President-elect Donald Trump said he would deport or imprison up to three million undocumented immigrants once he takes office in January. Trump's proposal specifically targets undocumented individuals with criminal records, however, his hardline rhetoric against immigration has sparked concern in a country where 11 million undocumented immigrants contribute to the economy.

The controversial topic was a key subject of debate during the presidential election, with Trump's successful campaign claiming that undocumented immigrants hurt the economy by lowering wages and taking jobs away from citizens. But is he right? Here's what we know:

1. Immigration Does Take Away Jobs And Lower Wages For Some. In Trump's defense, a certain demographic of U.S. citizens have been economically beset by undocumented workers. While the influx of immigrant workers affects the economy as a whole, low-skill, high school dropouts have been most adversely affected because most incoming immigrants directly compete with them in the job market. Wages for this group of U.S.-born workers without high school diplomas has dropped about six percent, according to a 2013 report by Harvard economist George J. Borjas. It may be no surprise that this demographic of U.S. voters widely supported Trump in the election.
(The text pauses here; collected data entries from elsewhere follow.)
Experimental results

Q: What unit cell has been measured for Fe (Im-3m, bcc, crystallites in annealed Fe70Cr10B20 ribbon, above 723 K)?
A: a = 2.88 Å.

Q: What unit cell has been measured for Ca2Fe2Si5O14(OH) (babingtonite)?
A: a = 7.54 Å, b = 12.43 Å, c = 6.73 Å.

Q: What unit cell has been measured for Bi2Se3 (R-3m, powder, 298 K)?
A: c = 28.63 Å.

Q: What unit cell has been measured for Li3Fe2(PO4)3 (α, monoclinic, c unique axis)?
A: a = 8.562 Å, b = 12.005 Å, c = 8.612 Å.

Task: give the experimental result for Gd1.1Fe10Mo2 (I4/mmm, polycrystal, ThMn12 type, nominal composition, dominant phase).
Answer: unit cell a = 8.56 Å, c = 4.8 Å

Q: What unit cell has been measured for Pb6Na3Bi(PO4)6 (P63/m, apatite)?
A: a = 9.689 Å, c = 7.154 Å.

Q: What unit cell has been measured for MnTe2 (cP12)?
A: a = 6.94 Å.

Q: What unit cell has been measured for NdOCl (P4/nmm, PbFCl type, 298 K)?
A: a = 4.025 Å, c = 6.775 Å.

compound	heat capacity (measured) [J/(mol K)]
Zr2Al3C4 (ceramic, 298 K)	157
S (rhombic, 298.15 K)	22.6
Mn (293 K)	26.5
FeB (orthorhombic, 298.15 K)	50.2
Ag (273 K)	25.01
TiC (Fm-3m, B1, 298 K)	33.51
Cu (commercial-purity copper)	24.48
TiH2 (298 K)	30.09
Ta2O5 (298.15 K)	135.5
Pt (fcc, 293 K)	25.4
CeO2 (ceramic, 300 K)	63.6
As (298 K)	25.71
Ce (273 K)	26.6
Zn(NO3)2(H2O)6 (303 K)	397
KBr (291 K)	49.8
LiBr	52
CeO2 (298 K)	62
N2O5 (solid, 298 K)	143.1
CaAl2Si2O8 (anorthite, 295.93 K)	210.1
PbS (galena)	54.2
CaMoO4 (tetragonal)	115
Na2S (298 K)	82.8
Ti (mean over range, 273 to 373 K)	25.23
Eu2O3 (Ia-3, cubic D5_3, 298.15 K)	124.7
Fe2O3 (R-3c, hematite, 298 K)	104.6
TiO2 (rutile, 298.15 K)	55
Ge (Fd-3m, diamond, mean over 0-100 C, 273 to 373 K)	22.5
Cu (approximate, at ordinary temperatures)	24.8
Hg2SO4 (323 K)	141
Al (298 K)	24.37
Ge (mean over the range, 273 to 373 K)	22.5
Si (grey, microcrystalline, 273 to 372 K)	20.1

Ag₂WO₄ is characterized by a band gap of 3.21 eV.

The conduction band of CsZr0.5W1.5O6 lies about 3.5 eV above its valence band.

The band gap in NaLa(WO₄)₂ amounts to about 4.07 eV.

WO₂Cl₂ and Pb₂WO₅ (C2/m) have band gaps of 2.8 and 3.9 eV, respectively.

E_g(Cs2WO1.3Cl4.7) = 1.35 eV.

compound, source, breakdown field [MV/cm]
"GaN (P63mc, wurtzite)", experimental, 3.3
"KCl (optical-frequency field, bulk, uncertain up to 50%)", experimental, 5.9
"Y2O3 (film, reactively sputtered, 100-200 nm thick)", experimental, 3.56
"SiO2 (amorphous, film, deposited film, N2O flow 120 sccm, at 1 mA/cm2)", experimental, 8.2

composition & method & band gap [eV] \\
\hline
AgGaTe2 (electroreflectance, 300 K) & experiment & 1.32 \\
Tl3AsS4 (Pnma) & experiment & 1.8 \\
SrBi2O6 (P-31m, PbSb2O6 type) & experiment & 1.93 \\
La0.5Na0.5TiO3 (perovskite) & experiment & 3.29 \\
CdSnP2 (1.7 K) & experiment & 1.24 \\
ZnIn2Te4 (indirect, unpolarized, reflection, 85 K) & experiment & 1.41 \\
ZnGeAs2 (direct, 298 K) & experiment & 1.15 \\
CdSe & experiment & 1.75 \\
Cs3Sb (direct) & experiment & 1.6 \\
InSb (F-43m, zincblende, 0 K) & experiment & 0.23 \\
RbI (Fm-3m, NaCl structure) & experiment & 6.3 \\
Bi2S3 (0 K) & experiment & 1.45 \\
formula, source, longitudinal speed of sound [km/s]
"(Mn0.02Fe0.64Mg0.23Ca0.11)3Al2Si3O12 (Ia-3d, garnet, along [100])", experimental, 8.45
"KCl0.923Br0.077 (Fm-3m, rock salt, Hill average of single-crystal elastic constants, 298 K)", experimental, 3.861
BaTiO3 (density 5.5 g/cm3), experimental, 5.65
"AlN (film, along c)", experimental, 10.4
"Mg2SiO4 (β, isotropic average from elastic moduli, 298 K)", experimental, 9.69
"Na0.52WO3 (cubic, Hill average of single-crystal elastic constants, 521 K)", experimental, 7.266
"Cu (isotropic solid, 293 K)", experimental, 4.7
"CaMgSi2O6 (diopside, along [100])", experimental, 7.9
"GaAs (F-43m, zincblende, along [110])", experimental, 5.24
"NaCl0.37Br0.63 (Fm-3m, rock salt, Hill average from single-crystal elastic constants, 300 K)", experimental, 3.656
CaMg0.88Fe0.12Si2O6 (clinopyroxene), experimental, 7.71
"CaCO3 (R-3c, calcite)", experimental, 6.26
"GaP (F-43m, zincblende, along [111])", experimental, 6.63
"Ni2SiO4 (Fd-3m, spinel, Hill average of single-crystal constants, 298 K)", experimental, 8.486
"Mn2SiO4 (Pnma, olivine, Hill average of single-crystal constants, 298 K)", experimental, 6.988
"KCl0.832Br0.168 (Fm-3m, rock salt, Hill average from single-crystal constants, 298 K)", experimental, 3.742
NH4H2PO4 (along [100]), experimental, 6.15
"Al1.28Cr0.72O3 (R-3c, polycrystal, α-corundum structure)", experimental, 10.01
Tb, experimental, 2.9
"CaO (Fm-3m, rock salt, Hill average from single-crystal constants, 298 K)", experimental, 8.211
"InSb (along [110], 298 K)", experimental, 3.77
"Sr(NO3)2 (along [100], 293 K)", experimental, 3.98
"KCl (Fm-3m, rock salt, Hill average from single-crystal elastic constants, 295 K)", experimental, 3.933
FeS2 (pyrite), experimental, 8.4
Values from experiment

ZrF4 | measured | heat of fusion 61 kJ/mol
Cu | measured | heat of fusion 13.31 kJ/mol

Values from experiment

Researchers measured NH4H2PO4 (clamped, along c) and found that its static permittivity is 14.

Experimental results

- NiFeF5(H2O)2 (Fe3+ site, for Fe, 300 K): quadrupole splitting (measured) 0.57 mm/s
- Sn2S3 (ottemannite, Sn2+ site, for Sn, 298 K): quadrupole splitting (measured) 0.95 mm/s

2. Immigration Improves The Economy As A Whole. Borjas has also said that the average U.S. citizen's wealth has increased by one percent thanks to illegal immigration. In 2006, President George W. Bush received an open letter signed by around 500 economists (including five Nobel laureates). “While a small percentage of native-born Americans may be harmed by immigration, vastly more Americans benefit from the contributions that immigrants make to our economy, including lower consumer prices,” it read. Immigrants expanded the U.S. workforce by about 47 percent between 1994 and 2014, according to the Organization for Economic Cooperation and Development.

3. Certain Industries Are Dependent On Undocumented Workers. Some sectors of the economy have widely benefitted from an unauthorized workforce. About half of all crops workers in the U.S. were undocumented, according to the Department of Agriculture. A policy of mass deportation would have devastating effects on the industry and would likely result in a significant increase on the price of essential goods such as fruits and vegetables. The construction and service industries also rely on high numbers of undocumented workers.
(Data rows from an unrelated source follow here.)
Pd0.873Ni0.127 (Fm-3m, film) was studied experimentally, and its unit cell equals a = 3.83 Å.
As measured, La3AuSnS7 (P63, 100 K) is found to have a unit cell of a = 10.4 Å, c = 6.018 Å.
MgV2O6 (C2/m) was studied experimentally, and its unit cell equals 11.28 Å³ per atom.
As measured, TiTe2 (P-3m1) is found to have a unit cell of a = 3.765 Å, c = 6.526 Å, 26.70 Å³ per atom.
As measured, SrMnO3 (P63/mmc, ceramic, 4H hexagonal perovskite, 300 K) is found to have a unit cell of a = 5.447 Å, c = 9.083 Å.
As measured, ZrSnTe (P4/nmm, 296 K) is found to have a unit cell of a = 4.06 Å, c = 8.705 Å.
As measured, Bi2O2Se (I4/mmm, tetragonal layered) is found to have a unit cell of a = 3.88 Å, c = 12.16 Å.
NaPrTe2 (Fd-3m) was studied experimentally, and its unit cell equals a = 12.855 Å, 33.19 Å³ per atom.
Cs2AgBiBr6 (I4/m, powder, tetragonal double perovskite, 30 K) was studied experimentally, and its unit cell equals a = 7.879 Å, c = 11.324 Å.
Ho3TaO7 (Cmcm, powder, 295 K) was studied experimentally, and its unit cell equals a = 7.427 Å, b = 10.489 Å, c = 7.452 Å.
HfNI (Pmmn) was studied experimentally, and its unit cell equals b = 3.694 Å, c = 9.382 Å.
SrVO3 (Pm-3m) was studied experimentally, and its unit cell equals a = 3.841 Å, 11.33 Å³ per atom.
As measured, Zr0.58Hf0.42NiSn (F-43m) is found to have a unit cell of a = 6.101 Å.
As measured, LuSi2Ru2 (I4/mmm) is found to have a unit cell of a = 4.131 Å, c = 9.411 Å, 16.06 Å³ per atom.
As measured, Cu4ClO6F (Pnma, 100 K) is found to have a unit cell of a = 11.513 Å, b = 9.153 Å, c = 6.673 Å, 14.65 Å³ per atom.
SmNiAl4Ge2 (R-3m, polycrystal) was studied experimentally, and its unit cell equals a = 4.106 Å, c = 31.055 Å.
Measured properties

compound	density (measured) [g/cm³]
CdTiO3 (perovskite)	6.32
BN (F-43m, cubic, zinc blende)	3.49
MgH(PO4)(H2O)7 (C2/c, phosphorroesslerite, calculated from lattice constants)	1.717
HgTe (coloradoite, average value)	8.04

Values from experiment

## Pb2Bi2Te5
Lab-measured results
heat of fusion: 185 kJ/mol

## Fe (δ)
Lab-measured results
heat of fusion: 13.77 kJ/mol

## N2 (solid)
Lab-measured results
heat of fusion: 0.7208 kJ/mol

## PbBr2 (Pnma, C23)
Lab-measured results
heat of fusion: 18.5 kJ/mol

## SnCl2 (rhombic)
Lab-measured results
heat of fusion: 12.55 kJ/mol

## SnI4
Lab-measured results
heat of fusion: 19 kJ/mol

## S (β)
Lab-measured results
heat of fusion: 1.718 kJ/mol

## In
Lab-measured results
heat of fusion: 3.3 kJ/mol

## CsCl
Lab-measured results
heat of fusion: 21.8 kJ/mol

## Mn
Lab-measured results
heat of fusion: 12.13 kJ/mol

## Sn (β)
Lab-measured results
heat of fusion: 7.029 kJ/mol

## Pb
Lab-measured results
heat of fusion: 4.6 kJ/mol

Reported measurements

[measured] Nb2O5: melting point = 1530 °C
[measured] CoBr2 (in N2): melting point = 678 °C
[measured] TaN (ε): melting point = 3093 °C
[measured] Y2(MoO4)3 (tetragonal): melting point = 1347 °C
[measured] Sc6Sn5 (incongruent): melting point = 1455 °C
[measured] Pt3Ti: melting point = 1953 °C
[measured] Ce2Pb4Se7 (congruent): melting point = 1075 °C
[measured] Tl3SnCl5: melting point = 318 °C
[measured] ZrRh (congruent): melting point = 1890 °C
[measured] HBr (solid): melting point = -88.5 °C
[measured] Ag2MnSnS4 (orthorhombic, incongruent): melting point = 790 °C
[measured] CsOH: melting point = 342.3 °C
Experimental results

formula & method & refractive index \\
\hline
Li2Si2O5 (at 589 nm, low-temperature form, least principal value) & experiment & 1.5 \\
Be4Si2O7(OH)2 (at 589 nm, bertrandite, least principal value) & experiment & 1.6 \\
ZrSiO4 (at 589 nm, zircon, blue and colorless gem, least principal value) & experiment & 1.9 \\
PbF2 (film, at 300 nm, substrate at 30 C) & experiment & 2 \\
PbCu3(VO4)2Cl2 (Ibam, at 589 nm, leningradite, middle principal value) & experiment & 2.3 \\
PbS (film, evaporated, infrared, beyond absorption edge at 3.0 um) & experiment & 4.2 \\
Tb22Fe67Co11 (amorphous, film, at 780 nm) & experiment & 3.2 \\
Cr5Si3 (film, at 619.9 nm, polycrystalline film) & experiment & 1.8 \\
Table 7. Bandgap of some solids
Material	$E_g$ (eV)
PrMo6Se8	0
PrRh2Si2	0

Q: What static permittivity has been measured for LiTaO3 (along 47° rotated Y)?
A: 42.7.

Task: give the experimental result for BeO (bromellite, along c).
Answer: static permittivity 7.62

Q: What static permittivity has been measured for AgInTe2 (along [111], 300 K)?
A: 7.68.

Task: give the experimental result for KH2PO4 (low frequency (audio or lower), in the basal plane).
Answer: static permittivity 42

Q: What static permittivity has been measured for PbZr0.6Ti0.4O3 (film, rhombohedral, at 100 kHz, doped with 2 mol% Mn, normal to substrate, 298 K)?
A: 950.

Task: give the experimental result for TiO2 (ceramic, microwave, about 3 GHz).
Answer: static permittivity 100

Task: give the experimental result for AgGaS2 (I-42d, in the basal plane, 300 K).
Answer: static permittivity 10

Task: give the experimental result for Al2O3 (film).
Answer: static permittivity 11

Q: What static permittivity has been measured for Ni3B7O13I (boracite, along a, 260 K)?
A: 14.

Task: give the experimental result for Ba2NaNb5O15 (orthorhombic, clamped (constant strain), along b, 296 K).
Answer: static permittivity 227

Task: give the experimental result for Mg2SiO4 (Pnma, forsterite, 298 K).
Answer: static permittivity 6.2

Q: What static permittivity has been measured for La0.9Nd0.1NbO4 (ceramic, at microwave frequency)?
A: 20.

Task: give the experimental result for PbNb2O6 (ceramic, poled, along poling axis, constant stress).
Answer: static permittivity 300

Task: give the experimental result for CaCO3 (calcite, at 10 kHz, in the basal plane, 293 K).
Answer: static permittivity 8.5

Q: What static permittivity has been measured for Ba3.5PbNd8BiTi18O54 (ceramic, microwave frequency)?
A: 101.

Q: What static permittivity has been measured for ZnS (F-43m, sphalerite, at 1 MHz)?
A: 7.5.

Q: What static permittivity has been measured for LiTaO3 (unclamped, along c)?
A: 45.

Q: What static permittivity has been measured for Nd2CoTiO6 (ceramic, at 9 GHz)?
A: 27.

Q: What static permittivity has been measured for Li2.12Mg3ZrO6 (ceramic, microwave frequency, nominal composition with excess Li)?
A: 12.8.

Q: What static permittivity has been measured for Pb0.94Sr0.06Ti0.47Zr0.53O3 (ceramic, poled, constant stress (free), along c)?
A: 1300.

Task: give the experimental result for Ba0.9925(Mg0.33Ta0.67)O3 (ceramic, at 5.7 GHz).
Answer: static permittivity 24.7

Q: What static permittivity has been measured for Pb(Mg0.3333Nb0.6667)0.67Ti0.33O3 (rhombohedral perovskite, 3m, single-domain, constant stress, perpendicular to polarization, in the basal plane, 298 K)?
A: 3950.

Q: What static permittivity has been measured for Pb0.98Sr0.02((Zr0.53Ti0.47)0.98Al0.01Nb0.01)O3 (ceramic, eps33 at constant stress, along poling axis, along c)?
A: 800.

Q: What static permittivity has been measured for Sr2Nb2O7 (at 10 kHz)?
A: 48.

Laboratory data

According to lab measurements, TiC (Fm-3m, NaCl type, 293 K) has a formation enthalpy of -184.6 kJ/mol.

The conduction band of strontium stannate lies 4.16 eV above its valence band. Strontium indium oxide (SrIn2O4) possesses a bandgap of 3.6 eV. With a bandgap of 3.73 eV, SrGe2O3S2 is a wide-gap material. The accepted value for the bandgap of Sr2GaSbO6 is 3.83 eV.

4. Mass Deportation Would Be Extremely Costly. Part of the debate on immigration involves the cost of undocumented workers. Borjas estimates a $50 billion overall increase in the net wealth of citizens thanks to the "immigration surplus" in the workforce actually offsets a $50 billion projected fiscal loss reached by comparing what these immigrants will pay into the system versus what they will take out. In other words, the economy virtually balances itself out. A policy of mass deportation, however, would cost the federal government at least $400 billion and lower the country's GDP by about $1 trillion, according to the free-market think tank American Action Forum.

5. Immigration Can Work For Everyone. Rather than worrying about the amount of immigrants we admit, Borjas emphasizes the need to focus on lessening their economic impact on native-born workers. He suggests we tax certain industries that hire large numbers of immigrant workers and use the revenue to provide for U.S. workers that have lost out. It is also important to remember that the benefits of immigration are not only represented in fiscal policy, but in social contribution. Immigration has caused a "brain gain" in the U.S., with incoming individuals bringing new ideas and contributing significantly to the cultural fabric of the country, numerous studies show.